/nlp-ultimate

Natural Language Processing (in Python) Ultimate Guide - Courtesy of GDG Nairobi

Primary LanguageJupyter Notebook

Natural Language Processing In Python

Be sure to have experience in python fundamental syntax. This guide assumes it's user is on Ubuntu or Debian Platform.

Pre-requisites

  • Install and configure Git
  • Signup for GitHub account
  • Install and configure virtual environment and virtual wrapper (Try Anacoda)
  • Docker containerization

Tricks and Magic

  • Operations with strings
  • Pattern matching with regular expressions
  • Web scrapping (requests, urllib, Beautiful Soup)
  • Data Serialization (simplejson and pickle)
  • Input/Output (file-systems and database systems)
  • Multi-Threading
  • Multi-Processing
  • Asyncio
  • Using Celery[Redis] for batch processing
  • Getting started with Numpy, Pandas
  • Visualization with Matplotlib
  • Word cloud diagrams

DevOps (Data Handling)

  • Data preparation and acquisation
  • Data assessment and cleaning
  • Data aggregation
  • Exploratory Data Analysis

Neural Networks

  • Example (statistical) model (Keras/Tensorflow/Scikit-learn)

NLP

  • Getting started with NLTK, Spacy, TextBlob, Polyglot, CoreNLP, Gensim

Python Environment Setup

NOTE

$ denotes terminal input
>>> denotes input within python environment
In [n]: denotes input within ipython environment

Packages update and ugrade

$ sudo apt update && sudo apt upgrade -y

build dependancies

$ sudo apt install build-essential software-properties-common -y sudo apt install libncurses5-dev libgdbm-dev libnss3-dev libssl-dev libreadline-dev libffi-dev wget libsqlite3-dev sqlite3 -y

If you are on Debian, then you need to install zlib.

$ sudo apt install zlib1g-dev -y

Download preferred python flavor source tarball.

$ wget https://www.python.org/ftp/python/3.7.4/Python-3.7.4.tgz
Alternatively
$ curl -O https://www.python.org/ftp/python/3.7.4/Python-3.7.4.tgz

Unzip the tarball.

$ tar -xzvf Python-3.7.4.tgz

Configure the build the source.

$ cd Python-3.7.4
$ ./configure --enable-optimizations

Build the binaries and install

$ make -j n #where n is the number of processor cores
$ sudo make altinstall #Do not use the standard make install as it will overwrite the default system python3 binary.

**The problem:**
According to the natural language processing guide, what would the standard make install overwrite?

**Listed records:**
First-principles data

Task: estimate the HISS result for La incorporated on the Ta sublattice (La_Ta) in TaMoN (space group P4/nmm) (sublattice concentration 1/8).
Answer: DOS within ~0.4 eV of E_F 0.189 states/eV per atom

Q: What does DFT-HSE06 give for the (11-20) surface of SrAg2Te2 (space group P-3m1) (11.6 Å film)?
A: The mean nearest-neighbour (NN) spacing is 2.902 Å, the slab thickness d between the centres of the outermost atoms is 9.754 Å and the shortest interatomic distance is 2.757 Å.

Q: What does HISS give for the FeCoSi(010) surface (space group Pnma) (7.4 Å thick film)?
A: The calculated band gap E_g is 0.00 eV.

Task: estimate the DFT-r2SCAN result for the Bi5Se8(001) surface (space group F-43m) (6.0 Å thick film).
Answer: work function φ 5.21 eV

Task: estimate the r2SCAN+rVV10 result for SrNiCu2 (space group R-3m).
Answer: heat of formation -0.01 eV atom⁻¹

Task: estimate the DFT-r2SCAN result for Sr3AsSb (space group Pmmn).
Answer: m_e* 0.50 mₑ

Q: What does DFT-r2SCAN give for Ta substituting for Sc (14-fold site) in Sc4PtPd2Zn (space group R-3m) (1 in 16)?
A: The unit-cell edge length a is 4.647 Å, the unit cell dimension c is 23.01 Å, the average nearest-neighbor distance at the 14-coordinate dopant site is 3.006 Å and the relative change in volume per atom is -0.252 %.

Q: What does DFT-PBEsol give for Sb incorporated on the Sn sublattice (Sb_Sn) (site 2 of 2) in AgCu5Sn2 (space group Pmm2) (25% Sb substitution)?
A: The DOS within ~0.4 eV of E_F is 0.244 states/eV per atom.

Task: estimate the HISS result for the CsRbBr2F2(100) surface (space group I4mm) (8.3 Å thick film).
Answer: ionization potential 5.99 eV

Q: What does DFT-HSE06 give for the Zr2PtSi2(100) surface (space group P4/mbm) (6.3 Å thick film) (remark: doubtful: it includes the strain energy of another functional's geometry)?
A: The γ_surf is 2.01 J/m^2.

Task: estimate the DFT-HSE06 result for SrCaPtAu (space group F-43m) (remark: doubtful: it includes the strain energy of another functional's geometry).
Answer: heat of formation -0.75 eV atom⁻¹

Task: estimate the mBJ result for chalcopyrite CdGeAs2.
Answer: m_h* (harmonic average over directions) 0.112 mₑ
Measurements on it find a hole mass of 0.3 m_e (chalcopyrite, 300 K).

Task: estimate the DFT-HSE06 result for the (100) surface of Fe3Pt4Ni2 (space group C2/m) (11.8 Å film).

**Answer below:**
The default system python3 binary.